**What needs to be done**. From the top of the entries below through the line containing "YZrP2 (R-3m), relaxed", return every line exactly as written, please, and stop there.

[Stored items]
══════════

Relaxed structures: YZrP2

One point defect at a time was put into YZrP2: P interstitial; Zr interstitial. The perfect cell has 28 atoms. Its lattice was held, and the atoms relaxed.

YZrP2 (R-3m), relaxed in r2SCAN+D3(BJ):
{"group": "R-3m", "cell": {"a": 3.831, "c": 18.994}, "sites": [["P", "6c", 0, 0, 0.245], ["Y", "3a", 0, 0, 0], ["Zr", "3b", 0, 0, 0.5]]}

A neutral P interstitial in YZrP2 (R-3m), 28-atom cell, relaxed in r2SCAN:
{"group": "R3", "cell": {"a": 10.189, "c": 19.089}, "sites": [["P", "3a", 0, 0, 0.0271], ["P", "3a", 0, 0, 0.1386], ["P", "3a", 0, 0, 0.5221], ["P", "9b", 0.0447, 0.8105, 0.6989], ["P", "9b", 0.0517, 0.7994, 0.1915], ["P", "9b", 0.1426, 0.4313, 0.0329], ["P", "9b", 0.1496, 0.4305, 0.5248], ["Y", "3a", 0, 0, 0.2807], ["Y", "9b", 0.0489, 0.8067, 0.9445], ["Y", "9b", 0.1431, 0.4303, 0.2773], ["Zr", "3a", 0, 0, 0.7785], ["Zr", "9b", 0.044, 0.8062, 0.4458], ["Zr", "9b", 0.1251, 0.4044, 0.7781]]}

A neutral P interstitial in YZrP2 (R-3m), 28-atom cell, relaxed in PBEsol:
{"group": "R3", "cell": {"a": 10.062, "c": 18.872}, "sites": [["P", "3a", 0, 0, 0.0185], ["P", "3a", 0, 0, 0.3937], ["P", "3a", 0, 0, 0.9036], ["P", "9b", 0.0435, 0.8101, 0.5693], ["P", "9b", 0.0495, 0.8025, 0.0622], ["P", "9b", 0.1413, 0.4301, 0.905], ["P", "9b", 0.1511, 0.4316, 0.3968], ["Y", "3a", 0, 0, 0.157], ["Y", "9b", 0.0496, 0.8087, 0.8172], ["Y", "9b", 0.1426, 0.4297, 0.1482], ["Zr", "3a", 0, 0, 0.6492], ["Zr", "9b", 0.0455, 0.8068, 0.317], ["Zr", "9b", 0.1239, 0.4011, 0.6484]]}

A neutral P interstitial in YZrP2 (R-3m), 28-atom cell, relaxed in r2SCAN+D3(BJ):
{"group": "R3", "cell": {"a": 10.137, "c": 18.994}, "sites": [["P", "3a", 0, 0, 0.0279], ["P", "3a", 0, 0, 0.1402], ["P", "3a", 0, 0, 0.5221], ["P", "9b", 0.0445, 0.8104, 0.6985], ["P", "9b", 0.0511, 0.8, 0.1914], ["P", "9b", 0.1423, 0.4312, 0.0329], ["P", "9b", 0.1499, 0.4307, 0.5249], ["Y", "3a", 0, 0, 0.2814], ["Y", "9b", 0.0491, 0.8073, 0.9447], ["Y", "9b", 0.143, 0.4301, 0.2771], ["Zr", "3a", 0, 0, 0.7783], ["Zr", "9b", 0.044, 0.806, 0.4457], ["Zr", "9b", 0.1252, 0.4043, 0.7778]]}

A neutral Zr interstitial in YZrP2 (R-3m), 28-atom cell, relaxed in r2SCAN:
{"group": "P-1", "cell": {"a": 8.666, "b": 8.666, "c": 8.666, "alpha": 72.01, "beta": 72.01, "gamma": 72.01}, "sites": [["P", "2i", 0.0444, 0.3883, 0.3264], ["P", "2i", 0.104, 0.1772, 0.9561], ["P", "2i", 0.1312, 0.9848, 0.6293], ["P", "2i", 0.2581, 0.7468, 0.2402], ["P", "2i", 0.3246, 0.5456, 0.899], ["P", "2i", 0.3667, 0.3749, 0.5398], ["P", "2i", 0.4825, 0.1044, 0.2089], ["Y", "1c", 0, 0.5, 0], ["Y", "2i", 0.1619, 0.0709, 0.2728], ["Y", "2i", 0.283, 0.6782, 0.574], ["Y", "2i", 0.4246, 0.2225, 0.8685], ["Zr", "2i", 0.0405, 0.3043, 0.655], ["Zr", "2i", 0.2044, 0.8553, 0.935], ["Zr", "2i", 0.3549, 0.4372, 0.2127], ["Zr", "2i", 0.3728, 0.0984, 0.5444]]}

A neutral Zr interstitial in YZrP2 (R-3m), 28-atom cell, relaxed in PBEsol:
{"group": "P-1", "cell": {"a": 8.563, "b": 8.563, "c": 8.563, "alpha": 71.97, "beta": 71.97, "gamma": 71.97}, "sites": [["P", "2i", 0.0113, 0.3703, 0.8719], ["P", "2i", 0.1044, 0.2082, 0.4838], ["P", "2i", 0.1775, 0.9558, 0.1044], ["P", "2i", 0.2538, 0.7591, 0.7414], ["P", "2i", 0.3788, 0.5407, 0.3646], ["P", "2i", 0.3855, 0.3269, 0.0431], ["P", "2i", 0.4542, 0.1018, 0.6754], ["Y", "1d", 0.5, 0, 0], ["Y", "2i", 0.0704, 0.2719, 0.1644], ["Y", "2i", 0.2219, 0.869, 0.4245], ["Y", "2i", 0.3172, 0.4258, 0.7165], ["Zr", "2i", 0.0994, 0.545, 0.3732], ["Zr", "2i", 0.1443, 0.0645, 0.7962], ["Zr", "2i", 0.3074, 0.6545, 0.0394], ["Zr", "2i", 0.4364, 0.2122, 0.3549]]}

A neutral Zr interstitial in YZrP2 (R-3m), 28-atom cell, relaxed in r2SCAN+D3(BJ):
{"group": "P-1", "cell": {"a": 8.622, "b": 8.622, "c": 8.622, "alpha": 72.01, "beta": 72.01, "gamma": 72.01}, "sites": [["P", "2i", 0.0439, 0.3878, 0.3263], ["P", "2i", 0.1043, 0.1772, 0.9562], ["P", "2i", 0.1309, 0.9854, 0.6293], ["P", "2i", 0.258, 0.7468, 0.2406], ["P", "2i", 0.3246, 0.5456, 0.8988], ["P", "2i", 0.3667, 0.3757, 0.54], ["P", "2i", 0.4827, 0.1047, 0.208], ["Y", "1c", 0, 0.5, 0], ["Y", "2i", 0.1624, 0.0707, 0.2729], ["Y", "2i", 0.283, 0.6792, 0.574], ["Y", "2i", 0.4246, 0.2222, 0.8686], ["Zr", "2i", 0.0411, 0.3045, 0.6545], ["Zr", "2i", 0.2043, 0.8554, 0.9352], ["Zr", "2i", 0.3547, 0.4369, 0.2128], ["Zr", "2i", 0.3734, 0.0985, 0.5444]]}
Relaxed structures: Pd3Pb2Se2

In Pd3Pb2Se2, one Pb atom in 8 (6-fold site) was replaced by Ge, Sn or Sb. All runs used one cell of 28 atoms, in which the atoms and the lattice relaxed.

Pd3Pb2Se2 (R-3m), relaxed in r2SCAN:
{"group": "R-3m", "cell": {"a": 6.009, "c": 14.621}, "sites": [["Pb", "3a", 0, 0, 0], ["Pb", "3b", 0, 0, 0.5], ["Pd", "9d", 0, 0.5, 0.5], ["Se", "6c", 0, 0, 0.2862]]}

Pd3Pb2Se2 (R-3m), relaxed in PBEsol:
{"group": "R-3m", "cell": {"a": 5.901, "c": 14.565}, "sites": [["Pb", "3a", 0, 0, 0], ["Pb", "3b", 0, 0, 0.5], ["Pd", "9d", 0, 0.5, 0.5], ["Se", "6c", 0, 0, 0.2878]]}

Pd3Pb2Se2 (R-3m), relaxed in r2SCAN+SOC:
{"group": "R-3m", "cell": {"a": 5.998, "c": 14.627}, "sites": [["Pb", "3a", 0, 0, 0], ["Pb", "3b", 0, 0, 0.5], ["Pd", "9d", 0, 0.5, 0.5], ["Se", "6c", 0, 0, 0.2863]]}

Ge substituting for Pb (6-fold site) in Pd3Pb2Se2 (R-3m), 1 in 8, relaxed in r2SCAN:
{"group": "R-3m", "cell": {"a": 12.022, "c": 14.425}, "sites": [["Ge", "3a", 0, 0, 0], ["Pb", "3b", 0, 0, 0.5], ["Pb", "9d", 0, 0.5, 0.5], ["Pb", "9e", 0, 0.5, 0], ["Pd", "18g", 0, 0.2501, 0.5], ["Pd", "18h", 0.0798, 0.1596, 0.1479], ["Se", "6c", 0, 0, 0.2776], ["Se", "18h", 0.0081, 0.5041, 0.2897]]}

Ge substituting for Pb (6-fold site) in Pd3Pb2Se2 (R-3m), 1 in 8, relaxed in PBEsol:
{"group": "R-3m", "cell": {"a": 11.804, "c": 14.373}, "sites": [["Ge", "3a", 0, 0, 0], ["Pb", "3b", 0, 0, 0.5], ["Pb", "9d", 0, 0.5, 0.5], ["Pb", "9e", 0, 0.5, 0], ["Pd", "18g", 0, 0.2508, 0.5], ["Pd", "18h", 0.0805, 0.1611, 0.15], ["Se", "6c", 0, 0, 0.2797], ["Se", "18h", 0.0079, 0.504, 0.2913]]}

Ge substituting for Pb (6-fold site) in Pd3Pb2Se2 (R-3m), 1 in 8, relaxed in r2SCAN+SOC:
{"group": "R-3m", "cell": {"a": 12.004, "c": 14.43}, "sites": [["Ge", "3a", 0, 0, 0], ["Pb", "3b", 0, 0, 0.5], ["Pb", "9d", 0, 0.5, 0.5], ["Pb", "9e", 0, 0.5, 0], ["Pd", "18g", 0, 0.25, 0.5], ["Pd", "18h", 0.0799, 0.1597, 0.1485], ["Se", "6c", 0, 0, 0.2779], ["Se", "18h", 0.0075, 0.5038, 0.2898]]}

Sn substituting for Pb (6-fold site) in Pd3Pb2Se2 (R-3m), 1 in 8, relaxed in r2SCAN:
{"group": "R-3m", "cell": {"a": 12.045, "c": 14.487}, "sites": [["Pb", "3b", 0, 0, 0.5], ["Pb", "9d", 0, 0.5, 0.5], ["Pb", "9e", 0, 0.5, 0], ["Pd", "18g", 0, 0.2501, 0.5], ["Pd", "18h", 0.0815, 0.163, 0.1572], ["Se", "6c", 0, 0, 0.2822], ["Se", "18h", 0.0046, 0.5023, 0.2879], ["Sn", "3a", 0, 0, 0]]}

Sn substituting for Pb (6-fold site) in Pd3Pb2Se2 (R-3m), 1 in 8, relaxed in PBEsol:
{"group": "R-3m", "cell": {"a": 11.822, "c": 14.449}, "sites": [["Pb", "3b", 0, 0, 0.5], ["Pb", "9d", 0, 0.5, 0.5], ["Pb", "9e", 0, 0.5, 0], ["Pd", "18g", 0, 0.2504, 0.5], ["Pd", "18h", 0.0819, 0.1639, 0.1584], ["Se", "6c", 0, 0, 0.284], ["Se", "18h", 0.0046, 0.5023, 0.2895], ["Sn", "3a", 0, 0, 0]]}

Sn substituting for Pb (6-fold site) in Pd3Pb2Se2 (R-3m), 1 in 8, relaxed in r2SCAN+SOC:
{"group": "R-3m", "cell": {"a": 12.021, "c": 14.501}, "sites": [["Pb", "3b", 0, 0, 0.5], ["Pb", "9d", 0, 0.5, 0.5], ["Pb", "9e", 0, 0.5, 0], ["Pd", "18g", 0, 0.25, 0.5], ["Pd", "18h", 0.0815, 0.163, 0.1576], ["Se", "6c", 0, 0, 0.2825], ["Se", "18h", 0.0041, 0.5021, 0.2879], ["Sn", "3a", 0, 0, 0]]}

Sb substituting for Pb (6-fold site) in Pd3Pb2Se2 (R-3m), 1 in 8, relaxed in r2SCAN:
{"group": "R-3m", "cell": {"a": 12.084, "c": 14.442}, "sites": [["Pb", "3b", 0, 0, 0.5], ["Pb", "9d", 0, 0.5, 0.5], ["Pb", "9e", 0, 0.5, 0], ["Pd", "18g", 0, 0.2497, 0.5], ["Pd", "18h", 0.0818, 0.1635, 0.1531], ["Sb", "3a", 0, 0, 0], ["Se", "6c", 0, 0, 0.2797], ["Se", "18h", 0.0075, 0.5038, 0.2885]]}

Sb substituting for Pb (6-fold site) in Pd3Pb2Se2 (R-3m), 1 in 8, relaxed in PBEsol:
{"group": "R-3m", "cell": {"a": 11.845, "c": 14.413}, "sites": [["Pb", "3b", 0, 0, 0.5], ["Pb", "9d", 0, 0.5, 0.5], ["Pb", "9e", 0, 0.5, 0], ["Pd", "18g", 0, 0.2502, 0.5], ["Pd", "18h", 0.0821, 0.1643, 0.1556], ["Sb", "3a", 0, 0, 0], ["Se", "6c", 0, 0, 0.2825], ["Se", "18h", 0.0066, 0.5033, 0.29]]}

Sb substituting for Pb (6-fold site) in Pd3Pb2Se2 (R-3m), 1 in 8, relaxed in r2SCAN+SOC:
{"group": "R-3m", "cell": {"a": 12.064, "c": 14.453}, "sites": [["Pb", "3b", 0, 0, 0.5], ["Pb", "9d", 0, 0.5, 0.5], ["Pb", "9e", 0, 0.5, 0], ["Pd", "18g", 0, 0.2497, 0.5], ["Pd", "18h", 0.0817, 0.1634, 0.1537], ["Sb", "3a", 0, 0, 0], ["Se", "6c", 0, 0, 0.2802], ["Se", "18h", 0.0069, 0.5035, 0.2884]]}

══════════

**Result**.
Relaxed structures: YZrP2

One point defect at a time was put into YZrP2: P interstitial; Zr interstitial. The perfect cell has 28 atoms. Its lattice was held, and the atoms relaxed.

YZrP2 (R-3m), relaxed in r2SCAN+D3(BJ):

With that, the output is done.